Future Fossils – the Tools

    “… more serious-looking tools of Future Fossil Tablets #1 to #6, a series of archaeological-looking tablets Taylor moulded of clay, but glazed to look like stone. Softening the dark heaviness, the background design is a weaving pattern made with a kitchen fork, the tines pressed into the clay in the same way a baker would crease the top of a cookie or a weaver would weave.

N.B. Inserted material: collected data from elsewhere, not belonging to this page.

Predictions of a model fitted to DFT for materials that may not exist (not first-principles results).

C16H19FO in #4; ML-DFT-HSE06; estimated E_gap: 4.74 eV
Ag3TlF6 in #14; ML-DFT-HSE06; estimated E_gap: 1.90 eV
Ga2BiAs in P21/m; ML-DFT-HSE06; estimated E_gap: 0.00 eV
Sr2Th4SnGeS12 in #15; ML-DFT-HSE06; estimated E_gap: 2.19 eV
CuN2O2F4 in #12; ML-DFT-HSE06; estimated E_gap: 2.90 eV
Ba2SbP2H3 in #107; ML-DFT-HSE06; estimated E_gap: 1.12 eV
BaCaNiF6 in #163; ML-DFT-HSE06; estimated E_gap: 6.62 eV
KRbCr2Br6 in #11; ML-DFT-HSE06; estimated E_gap: 2.69 eV
Rh2SeF3 in #6; ML-DFT-HSE06; estimated E_gap: 0.19 eV
Bi2Ge4O11 in C2/c; ML-DFT-HSE06; estimated E_gap: 4.92 eV
SrLaAgZn in #99; ML-DFT-HSE06; estimated E_gap: 0.00 eV
TbBiF6 in #150; ML-DFT-HSE06 (remark: 4f levels left out); estimated E_gap: 6.74 eV
YTaPd2Sn2 in #31; ML-DFT-HSE06; estimated E_gap: 0.53 eV
NaLiTiPbO4 in Imma; ML-DFT-HSE06; estimated E_gap: 2.84 eV
mozartite CaMnSiO4(OH); ML-DFT-HSE06; estimated E_gap: 2.78 eV
YGa3Bi2F18 in R-3; ML-DFT-HSE06; estimated E_gap: 6.89 eV
Y2SeS in #166; ML-DFT-HSE06; estimated E_gap: 0.00 eV
Ca5Ge2N6 in #51; ML-DFT-HSE06; estimated E_gap: 2.61 eV
NaScZr2S6 in #148; ML-DFT-HSE06; estimated E_gap: 2.44 eV
K2HfGeO5 in #14; ML-DFT-HSE06; estimated E_gap: 5.43 eV
In8As7PSe32 in #81; ML-DFT-HSE06; estimated E_gap: 1.90 eV
Lu2Ti2O5S2 in #14; ML-DFT-HSE06; estimated E_gap: 2.16 eV
Sr9Zr6Ge4Se23S2 in Ima2; ML-GW (G0W0 from r²SCAN); estimated E_gap: 1.38 eV
SrNb2O5 in #123; ML-DFT-HSE06; estimated E_gap: 0.00 eV
K8BaSn2O9 in #2; ML-DFT-HSE06; estimated E_gap: 3.61 eV
Ca2BeB2C3 in #38; ML-DFT-HSE06; estimated E_gap: 0.43 eV
Sr3In2Sn2 in #71; ML-DFT-HSE06; estimated E_gap: 0.00 eV
LaMn6TlPo18Te5 in #12; ML-DFT-HSE06; estimated E_gap: 0.00 eV
Hf2SbN2 in #12; ML-HSEsol; estimated E_gap: 0.00 eV
IrAsS4 in #12; ML-DFT-HSE06; estimated E_gap: 1.09 eV
LiC2N3 in #14; an ML model of an optimally tuned hybrid; estimated E_gap: 5.87 eV
C10H18N2O7 in Pc; ML-DD-r²SCANH with spin-orbit coupling; estimated E_gap: 8.76 eV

According to ML-r2SCAN, N in Al at 750 K has a free energy of segregation to grain boundaries of -0.33 eV. At the ML-r2SCAN level, Ca in Rh at 850 K shows a free energy of segregation to grain boundaries of -1.18 eV. According to ML-r2SCAN, Cr in the Ag matrix (T = 550 K) has a free energy of segregation to grain boundaries of -0.04 eV. At the ML-r2SCAN level, Cd in the Ni matrix (T = 600 K) shows a free energy of segregation to grain boundaries of -0.73 eV. At the ML-r2SCAN level, Se in the Ag matrix (T = 800 K) shows a free energy of segregation to grain boundaries of -0.31 eV. According to ML-r2SCAN, Hg in the Ni matrix (T = 500 K) has a free energy of segregation to grain boundaries of -0.81 eV. At the ML-r2SCAN level, the Y impurity in HCP Co at T = 650 K shows a free energy of segregation to grain boundaries of -1.37 eV. At the ML-r2SCAN level, Li in the Al matrix (T = 550 K) shows a free energy of segregation to grain boundaries of -0.22 eV.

Estimates, from a fitted model

The ML-estimated band gap of KTa3(GaO3)4 (room temperature) is 3.71 electronvolts.

The ML-estimated lattice component of the thermal conductivity of MgTi(FeSb)2 (room temperature) is 5.7 W/(m K).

It’s a warm, domestic touch.

    Of course weaving, and its traditional place as “women’s” work, can be read as a subtle nod to the feminist concerns that Taylor has long addressed in her work. (In fact, Taylor likens her art practice to weaving, picking up old threads of theme and technique, and weaving in new ones, too, with each new body of work).” – Kate Wallace from Future Fossils

    TOOL PAINTINGS: acrylic on paper

    I needed to feel these objects that I had lived with for the past 40 years, looked at, touched and in some cases, used…would be strong enough in clay to represent and convey the importance of human tools.

    I thought of going to a hardware store and buying some with clean hard edges that would create a sharp imprint in clay…but when I looked at a new hammer, new shiny pliers…they just were not right, not what I wanted. So, I decided to draw my old tools first and make a decision.. As soon as I finished one I knew that I wanted them to be part of Future Fossils.

    I talked once with Imago in Moncton’s Aberdeen Center about using their studio to make very large prints of the same tools…as you see they have been connected to my art thinking process for a long time…their presence on the wall beside the wood stove has been part of my working/thinking environment since I started using the Warman wood working shop as a studio.